* Conditional computation.
* Note this is condional computation of data values, not
computation of statistics on conditional subsets. See
the material on subsets for that.
* Setup from last script.
get file="y:\spss\data\employee data.sav".
compute age=datediff(date.mdy(1,20,1995),bdate,"year").
* The simplest conditional data computation is done with the "if" command.
* Suppose we are convinced that women earn 95% of what men earn, everything
else being equal. We want to calculate an as-if-male salary.
compute mwage=salary.
if (gender="f") mwage = salary/0.95.
means variables=salary mwage by gender.
* Notes: "if" is a transformation command. The parentheses around
the logical condition are required. There is no "then".
* Another example. For many modeling commands we need indicator
variables that are numeric. So we may want to convert gender to
some numeric variable.
if (gender = "f") women = 1.
if (gender = "m") women = 0.
oneway salary by women.
* Note that this is even easier to compute as.
compute men = (gender = "m").
oneway salary by men.
* Each "if" command stands on its own, and this causes two
kinds of problems. (1) It is a little inefficient to repeatedly check
the value of a variable. (2) The order of your if commands
can be very important.
descriptives variables=age.
if (age < 30) agecat=2.
frequencies variables=agecat.
if (age < 40) agecat=3.
if (age < 50) agecat=4.
if (age < 60) agecat=5.
if (age < 70) agecat=6.
frequencies variables=agecat.
* Each "if" overwrites the data from the previous "if"!!.
* We can fix this by reversing the order of the statements,
or by writing stricter conditions.
if (age < 30) agecat=2.
if (age >29 & age < 40) agecat=3.
if (age >39 & age < 50) agecat=4.
if (age >49 & age < 60) agecat=5.
if (age >=60 & age < 70) agecat=6.
frequencies variables=agecat
/histogram.
* do if - else if allows us to build a cascading
sequence of conditional computations. Only
one of these, the first true condition, gets
executed for each observation.
* The logic is tighter and it is more efficient.

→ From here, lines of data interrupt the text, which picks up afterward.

# Output of a DFT surrogate (not calculations)

Ti2Mg8B5N5 in I-4m2 was studied in ML-r²SCAN, where its magnetic moment equals 0.000 μB/atom.
Zr4Ti4AlFeP4Au2 in P4mm was studied in ML-r²SCAN, where its interband ε2 (1.5 eV) equals 24.9.
a R-3m B6O(10-11)/I4/mmm Bi2O2Te(112) heterostructure, lattice match 3 was studied in ML-r²SCAN+rVV10 with HSE06 band edges, where its conduction offset (film less substrate) equals 1.97 eV.
Sc2Pd5Te in Pbam was studied in ML-r²SCAN, where its highest plasma frequency equals 2.64 eV.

# Output of a DFT surrogate for real and hypothetical materials

Calculations on orthorhombic Rb3Cl2Se2 in Cmc21 with ML-r2SCAN+rVV10 yield an incompressibility of 16.6 GPa. With ML-r2SCAN, we obtain for orthorhombic Ac3GeSe2 in Pmma an incompressibility of 59 GPa. With ML-r2SCAN, we obtain for orthorhombic TiIr6Al5 in Immm an incompressibility of 251 GPa. With ML-r2SCAN, we obtain for tetragonal Au2InGaScSn in P-4m2 an incompressibility of 91 GPa. Calculations on cubic Rb2NaYbF6 in Fm-3m with ML-r2SCAN+rVV10 yield an incompressibility of 53 GPa. Calculations on rhombohedral InSnI3 in R-3 with ML-r2SCAN yield an incompressibility of 9.1 GPa. With ML-r2SCAN, we obtain for monoclinic Y8InAl2 in C2/m an incompressibility of 50.0 GPa. Calculations on Zr6Ge2Te3Se3 in P1 with ML-r2SCAN yield an incompressibility of 68 GPa.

LiP4N7 (010) surface (#31), from the bulk band edges; ML-hybrid DFT (HSE06); E_vac − E_VBM 7.43 eV
Ca2H3Cl (10-10) surface (#164), from the bulk band edges; ML-hybrid DFT (HSE06); E_vac − E_VBM 4.32 eV
FeO (100) surface (#225), from the bulk band edges; ML-hybrid DFT (HSE06); E_vac − E_VBM 4.28 eV
CoMnO4 (Pmc21), (011) surface, from the bulk band edges; ML-r2SCAN+U; E_vac − E_VBM 7.73 eV
Ba2ZnB6O12 (R-3), (01-15) surface, from the bulk band edges; ML-DFT (r2SCAN); E_vac − E_VBM 6.78 eV
AlP (100) surface (#216), from the bulk band edges; ML-hybrid DFT (HSE06); E_vac − E_VBM 5.99 eV
TlEuMo2O8 (110) surface (#126), from the bulk band edges; ML-hybrid DFT (HSE06); E_vac − E_VBM 8.04 eV
AgSnO(PO4) (#15), (100) surface plane, from the bulk band edges; ML-hybrid DFT (HSE06); E_vac − E_VBM 7.10 eV
ordered Sn0.25Si0.75O2 (21-30) surface (#154), from the bulk band edges; ML-hybrid DFT (HSE06); E_vac − E_VBM 9.20 eV
Cs2KC6N9 (10-10) surface (#176), from the bulk band edges; ML-DFT (r2SCAN); E_vac − E_VBM 5.80 eV
AgCrO2 (210) surface (#33), from the bulk band edges; ML-hybrid DFT (HSE06); E_vac − E_VBM 6.03 eV
GaAs (111) surface (#5), from the bulk band edges; ML-r2SCAN+rVV10; E_vac − E_VBM 5.03 eV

amorphous P₂₅Se₅₀Ti₂₅
functional: ML-r2SCAN with HSE06's shift
remark: a learned potential made the glass; this method failed a lab check
estimated E_g (Tauc): 1.6 eV

Tl₂ZrF₆ (space group C222)
functional: ML-r²SCAN
isotope-pure κ_ph at T = 300 K, averaged over directions (BTE, r2SCAN): 0.5 W m⁻¹ K⁻¹

Rb₂LiNpSe₄ (space group P2/m)
functional: ML-r2SCAN+rVV10
estimated energy band gap: 0.5 eV

MoGe₇Pt₈ (space group P1̄), (1̄ 1 1) face
functional: ML-r²SCAN
E_ads of CH₃ (r2SCAN): 0.2 eV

Neural-network predictions (not simulated directly)

Crystal; Functional; Remark; ΔE_v (β-In0.25Ga1.75O3 relative to β-Al0.75Ga1.25O3) [eV]
β-In0.25Ga1.75O3/β-Al0.75Ga1.25O3 interface on β-Al1.5Ga0.5O3(010); an ML model of a dielectric-dependent hybrid + spin-orbit coupling; this method failed a lab check; 0.02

Values estimated by a neural network for materials that may not exist (not calculations).

ML-r²SCAN predicts that IrCuIn4 in No. 123 has a permittivity at 633 nm (ε1) of -8.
## RbK2PbF8 (P2/m)
ML-r²SCAN shifted to the HSE06 gap results
Abbe number: 40.4

## K2Ca18Te15PtSe2 (Immm)
ML-r²SCAN+rVV10 results
mean sound speed: 2.67 km/s

## Nb3Au2 on AlGaN2(0001)
ML-r²SCAN with HSE06 band edges results
remark: this method failed a lab check
hole barrier: 2.93 eV

## RbC4N3 (P-1)
ML-r²SCAN shifted to the HSE06 gap results
estimated onset above band gap: 0.030 eV

## Al2Ga3Fe18Mo3Pd2 (C2)
ML-r²SCAN results
elastic constant (C33): 276 GPa

## SmNiBC (P4/nmm)
ML-r²SCAN results
resistivity times mean free path along worst axis: 32.7 ×10⁻¹⁶ Ω m²

## Sc2Al3Ga3O12 (P31m)
ML-r²SCAN results
net moment: 0.000 μB per atom

## Y2PdAuAl4 (Amm2)
ML-r²SCAN results
Young's modulus: 155 GPa

## Y5PtAg2 (Pbam)
ML-r²SCAN results
least unscreened plasma energy over polarisations: 1.75 eV

## KBaTaO4 (Pnma)
ML-r²SCAN shifted to the HSE06 gap results
onset of direct absorption at 10 per μm: 6.79 eV

## B2Li2O4 (Pbca)
ML-r²SCAN+rVV10 results
longitudinal sound speed: 7.70 km/s

## Nb2As4O11 (P-1)
ML-r²SCAN+rVV10 results
distance to the next conduction band: 0.10 eV

## film of NaScO2(0001) on Sb2Te2Se(0001)
ML-r²SCAN+rVV10 with HSE06 band edges results
conduction offset (film less substrate): 5.33 eV

## Cs(H2Se)(SeH) (C2/m)
ML-r²SCAN + spin-orbit coupling results
conduction spin splitting coefficient α: 0.0000 eV Å

## SrAl2Cl8 (I4_1/acd)
ML-r²SCAN+rVV10 results
electron mass (in the ab plane): 0.46 m_e

## ErSiAl (P-62m)
ML-r²SCAN results
resistivity times mean free path along worst axis: 38.9 ×10⁻¹⁶ Ω m²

{"compound": "Si(100) (Fd-3m) with a MgMoN₂(10-12) (P6₃/mmc) overlayer", "method": "ML-r2SCAN+rVV10 with HSE06 band edges", "barrier height for holes going from MgMoN₂ to Si [eV]": 0.28}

The
only down side is that for simple problems
if requires more typing.
do if ( age < 30).
+ compute agecat2=2.
* You could have more than one compute here.
else if (age < 40).
+ compute agecat2=3.
* The "+" signs are for compatability with non-Windows operating systems.
else if (age < 50).
+ compute agecat2=4.
else if (age <= 59).
+ compute agecat2=5.
else if (age <= 69).
+ compute agecat2=6.
else.
* Everything else, including missing values.
- compute agecat2=99.
end if.
frequencies variables=agecat2
/histogram.
if (missing(age)) agecat3=99.
execute.
frequencies variables=agecat3.
compute agecat4 = $sysmis.
execute.
recode age (37, 38, 39 = 3) (40 thru 49 = 4) (50 thru 59 = 5) (60 thru 69 = 6) (70 thru 79 = 7) (else = 99) into agecat4.
execute.
formats agecat4 (f2.0).
missing values age agecat agecat2 agecat3 agecat4 (99).
frequencies variables=agecat4.
missing values agecat4 ().
descriptives variables=agecat4.
missing values agecat4 (99).
descriptives variables=agecat4.
variable labels age "Age (years)" agecat4 "Age categories (10yr bins)".
descriptives variables=age.
frequencies variables=agecat4.
value labels agecat4 3 "30-39yrs old" 4 "40-49yrs old" 99 "(No birth date)".
frequencies variables=agecat4.
value labels agecat4 agecat3 99 "(No birth date)".
add value labels agecat4 3 "30-39yrs old" 4 "40-49yrs old".